In the Interest of L.E., Minor Child
This text of In the Interest of L.E., Minor Child (In the Interest of L.E., Minor Child) is published on Counsel Stack Legal Research, covering Court of Appeals of Iowa primary law. Counsel Stack provides free access to over 12 million legal documents including statutes, case law, regulations, and constitutions.
Opinion
IN THE COURT OF APPEALS OF IOWA
No. 22-0057 Filed April 13, 2022
IN THE INTEREST OF L.E., Minor Child,
L.E., Minor Child, Appellant,
C.E., Mother, Appellant. ________________________________________________________________
Appeal from the Iowa District Court for Des Moines County, Emily S. Dean,
District Associate Judge.
A mother and child appeal the termination of the mother’s parental rights to
the child. AFFIRMED ON BOTH APPEALS.
Heidi D. Van Winkle of Van Winkle Law Office, Burlington, for appellant
mother.
Kimberly A. Auge of The Auge Law Firm, Fort Madison, attorney and
guardian ad litem for appellant minor child.
Thomas J. Miller, Attorney General, and Ellen Ramsey-Kacena, Assistant
Attorney General, for appellee State.
Considered by Bower, C.J., and Vaitheswaran and Chicchelly, JJ. 2
VAITHESWARAN, Judge.
A mother and child appeal the termination of the mother’s parental rights to
the child, born in 2010. Both contend (1) the district court “erred in finding that an
additional period of time would not correct the situation”; (2) the State failed to
prove the child could not be returned to the mother’s custody pursuant to Iowa
Code section 232.116(1)(f) (2021); and (3) termination was not in the child’s best
interests.1
A district court “may deny termination and give the parent an additional six
months for reunification only if the need for removal ‘will no longer exist at the end
of the additional six-month period.’” In re W.T., 967 N.W.2d 315, 323 (Iowa 2021)
(quoting Iowa Code § 232.104(2)(b)). There is scant evidence to support an
extension.
The department of human services afforded the family voluntary services in
2017 “due to concerns of substance use.” The mother admitted she began using
methamphetamine almost twenty-nine years before the termination hearing.

Work task -
Answer these questions from the Iowa appeals opinion:
1. From which county's district court was the case appealed?
2. In what year was the child born?
3. What did the department of human services afford the family in 2017?

Entries shown -
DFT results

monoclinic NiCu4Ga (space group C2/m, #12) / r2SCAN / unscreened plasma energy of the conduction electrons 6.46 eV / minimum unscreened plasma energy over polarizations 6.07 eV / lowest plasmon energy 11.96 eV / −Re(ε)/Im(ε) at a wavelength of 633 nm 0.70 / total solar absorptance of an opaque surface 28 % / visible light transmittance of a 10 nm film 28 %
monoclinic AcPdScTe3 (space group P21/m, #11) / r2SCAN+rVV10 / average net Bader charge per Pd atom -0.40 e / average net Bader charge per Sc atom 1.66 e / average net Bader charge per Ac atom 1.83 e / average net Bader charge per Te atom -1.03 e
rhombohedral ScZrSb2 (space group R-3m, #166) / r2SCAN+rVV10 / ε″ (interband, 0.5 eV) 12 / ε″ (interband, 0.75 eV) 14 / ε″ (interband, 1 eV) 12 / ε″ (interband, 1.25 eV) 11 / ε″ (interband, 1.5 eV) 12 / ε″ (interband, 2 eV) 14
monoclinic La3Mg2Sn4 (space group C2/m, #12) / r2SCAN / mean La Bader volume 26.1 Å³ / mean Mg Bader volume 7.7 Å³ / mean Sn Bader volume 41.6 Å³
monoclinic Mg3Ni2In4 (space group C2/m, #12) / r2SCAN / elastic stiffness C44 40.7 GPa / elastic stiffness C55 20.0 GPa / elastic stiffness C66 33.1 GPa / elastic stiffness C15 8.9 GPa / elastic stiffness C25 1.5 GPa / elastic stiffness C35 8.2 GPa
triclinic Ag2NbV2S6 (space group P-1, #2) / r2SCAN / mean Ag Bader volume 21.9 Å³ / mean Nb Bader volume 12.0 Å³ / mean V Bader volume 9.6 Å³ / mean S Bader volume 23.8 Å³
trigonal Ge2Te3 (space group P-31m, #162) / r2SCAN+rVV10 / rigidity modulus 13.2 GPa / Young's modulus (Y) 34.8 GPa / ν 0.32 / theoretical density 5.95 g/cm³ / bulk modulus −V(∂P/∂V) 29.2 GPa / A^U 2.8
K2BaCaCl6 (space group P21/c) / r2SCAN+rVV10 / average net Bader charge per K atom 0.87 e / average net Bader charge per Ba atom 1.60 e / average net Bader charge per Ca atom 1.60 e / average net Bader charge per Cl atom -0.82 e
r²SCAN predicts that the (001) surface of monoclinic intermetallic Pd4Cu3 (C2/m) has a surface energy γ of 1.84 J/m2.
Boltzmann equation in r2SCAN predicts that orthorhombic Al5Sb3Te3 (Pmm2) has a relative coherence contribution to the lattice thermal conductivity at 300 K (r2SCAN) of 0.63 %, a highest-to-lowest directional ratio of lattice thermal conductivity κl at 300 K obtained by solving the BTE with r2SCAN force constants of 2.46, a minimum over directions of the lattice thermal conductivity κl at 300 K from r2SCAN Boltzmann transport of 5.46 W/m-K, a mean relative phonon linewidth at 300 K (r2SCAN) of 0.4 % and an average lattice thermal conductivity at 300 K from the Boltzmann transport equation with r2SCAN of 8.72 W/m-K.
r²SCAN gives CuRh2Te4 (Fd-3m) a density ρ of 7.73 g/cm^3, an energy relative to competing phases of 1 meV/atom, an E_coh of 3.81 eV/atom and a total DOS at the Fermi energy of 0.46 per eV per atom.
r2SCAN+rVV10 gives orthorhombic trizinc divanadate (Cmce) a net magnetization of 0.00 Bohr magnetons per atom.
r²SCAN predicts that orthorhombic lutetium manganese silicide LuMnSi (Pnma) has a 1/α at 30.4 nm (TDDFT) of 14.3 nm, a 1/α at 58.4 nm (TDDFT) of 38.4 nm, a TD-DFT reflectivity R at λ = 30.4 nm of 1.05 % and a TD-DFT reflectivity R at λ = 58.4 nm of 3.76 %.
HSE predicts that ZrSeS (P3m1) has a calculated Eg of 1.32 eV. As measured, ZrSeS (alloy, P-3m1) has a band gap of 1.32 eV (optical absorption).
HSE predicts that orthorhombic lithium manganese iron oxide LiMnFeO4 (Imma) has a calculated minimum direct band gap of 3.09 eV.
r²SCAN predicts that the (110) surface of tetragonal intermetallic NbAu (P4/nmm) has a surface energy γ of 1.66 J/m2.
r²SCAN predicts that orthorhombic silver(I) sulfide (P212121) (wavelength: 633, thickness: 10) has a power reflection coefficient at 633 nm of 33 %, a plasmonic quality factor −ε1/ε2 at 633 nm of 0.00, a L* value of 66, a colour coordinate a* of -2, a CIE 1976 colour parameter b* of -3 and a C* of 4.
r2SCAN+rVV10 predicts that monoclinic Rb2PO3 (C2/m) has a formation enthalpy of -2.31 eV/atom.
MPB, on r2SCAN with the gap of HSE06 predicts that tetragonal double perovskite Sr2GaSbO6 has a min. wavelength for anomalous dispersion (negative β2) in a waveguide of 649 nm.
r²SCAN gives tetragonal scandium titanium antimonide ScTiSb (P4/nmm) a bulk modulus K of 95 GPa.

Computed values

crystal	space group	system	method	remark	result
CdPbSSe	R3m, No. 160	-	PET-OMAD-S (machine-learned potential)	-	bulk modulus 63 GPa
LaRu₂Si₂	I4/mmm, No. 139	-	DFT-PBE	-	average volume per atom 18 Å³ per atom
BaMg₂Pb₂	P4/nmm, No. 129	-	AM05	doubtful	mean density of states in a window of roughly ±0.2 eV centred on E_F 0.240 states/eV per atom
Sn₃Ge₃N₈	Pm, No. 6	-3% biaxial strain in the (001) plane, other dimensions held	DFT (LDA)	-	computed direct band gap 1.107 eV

Result of this exercise -
1. Des Moines County.
2. 2010.
3. Voluntary services.